■ **About this exercise**: Decide whether each statement agrees with the net present value text below, answering yes or no and quoting the exact words that decide it. 1. When choosing between two options, the one with the higher NPV should be preferred. 2. Excel's NPV treats the first value as falling at time 0. 3. The worked example covers five periods.

■ **Document extract**:
--- START ---
NPV Formula (Net Present Value)

Net present value (NPV) sums the present value of a series of future cash flows, discounting later money back to today at a chosen rate. A positive NPV means the project is expected to create value above its cost of capital; a negative NPV means it destroys value.

The formula

NPV₀ = Σ FVₜ / (1 + R)ᵗ for t = 0…n

Sums the present values of a series of future cash flows. Positive NPV means the project is profitable; negative means it loses money.

What goes into it

This calculation works from a series of period cash flows rather than single variables — enter them in the live calculator below.

Worked example

Pre-loaded example — five periods (t = 0…4) at R = 5%:

Period 0 cash flow−$500,000
Period 1$0
Period 2$100,000
Period 3$150,000
Period 4$350,000
NPV at R = 5%+$8,224

The decision rule

Accept the project when NPV > 0, reject it when NPV < 0. Between two options, prefer the higher NPV. The discount rate is your required return — raise it for riskier projects and the same cash flows are worth less today.

NPV in Excel

In a spreadsheet, =NPV(rate, value1, value2, …) discounts a stream of period-end cash flows. Note Excel's NPV assumes the first value is one period out, so a cash flow at time 0 (your initial outlay) is added separately: =initial + NPV(rate, future_flows). The calculator below handles the period-0 flow for you.
--- END ---
■ **Study material**:
--- START ---
TlSbF6(11-20) in R-3, No. 148
functional: r²SCAN+rVV10
surface energy: 0.21 J/m²

ZrRhBi(100) in F-43m, No. 216
functional: r2SCAN meta-GGA
surface energy: 1.53 J/m²

B2 HfRh(210)
functional: r2SCAN meta-GGA
surface energy: 1.90 J/m²

Ni7PdSi8(02-1) in P-1, No. 2, no spin
functional: r2SCAN meta-GGA
surface energy: 1.82 J/m²

Sb2OTe2(110) in P4/nmm, No. 129
functional: r²SCAN+rVV10
remark: perhaps lowered by a distortion
surface energy: 0.19 J/m²

Sc2Al3(331) in Fdd2, No. 43
functional: r2SCAN meta-GGA
surface energy: 1.43 J/m²

β-Mg2SiO4(001)
functional: r2SCAN meta-GGA
remark: may be polar
surface energy: 2.19 J/m²

NbI2Cl2(121) in Immm, No. 71
functional: r²SCAN+rVV10
surface energy: 0.26 J/m²

Y5HgTe4(110) in I4/m, No. 87
functional: r²SCAN+rVV10
surface energy: 0.76 J/m²

GdCdSn(10-14) in P63/mmc, No. 194
functional: r2SCAN meta-GGA
surface energy: 0.92 J/m²

MgZnS2(010) in Pna21, No. 33
functional: r²SCAN+rVV10
surface energy: 0.67 J/m²

Mn3Co(010) in Cmcm, No. 63
functional: r2SCAN meta-GGA
surface energy: 1.88 J/m²

CdSiP2 chalcopyrite(110)
functional: r²SCAN+rVV10
surface energy: 0.95 J/m²

L10 NiPt(001) in P4/mmm, No. 123
functional: r2SCAN meta-GGA
surface energy: 2.37 J/m²

AsTe in Fm-3m, (210) surface
functional: r²SCAN+rVV10
surface energy: 0.43 J/m²

half-Heusler NbRuSb in F-43m, (110) surface
functional: r²SCAN+rVV10
surface energy: 2.24 J/m²

Th4B2C4O(111) in C2/m, No. 12
functional: r2SCAN meta-GGA
surface energy: 1.31 J/m²

CaCu5 in P6/mmm, (20-21) surface
functional: r2SCAN meta-GGA
surface energy: 1.34 J/m²

AgIn3P2Te2 in P-4m2, (001) surface
functional: r²SCAN+rVV10
remark: may be polar
surface energy: 0.91 J/m²

NiPdSn4(112) in P4/mmm, No. 123, no spin
functional: r2SCAN meta-GGA
surface energy: 0.66 J/m²

Ruddlesden–Popper Ba3Sn2O7(001)
functional: r²SCAN+rVV10
surface energy: 0.69 J/m²

YRh5(20-21) in P6/mmm, No. 191
functional: r2SCAN meta-GGA
surface energy: 1.93 J/m²

CaGe(BO3)2 in R-3, (01-12) surface
functional: r2SCAN meta-GGA
surface energy: 1.06 J/m²

A15 Nb3Ir(321)
functional: r2SCAN meta-GGA
surface energy: 2.87 J/m²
--- END ---
■ **Exercise solution**:
1. Yes: "Between two options, prefer the higher NPV."
2. No: "Excel's NPV assumes the first value is one period out"
3. Yes: "five periods (t = 0…4)"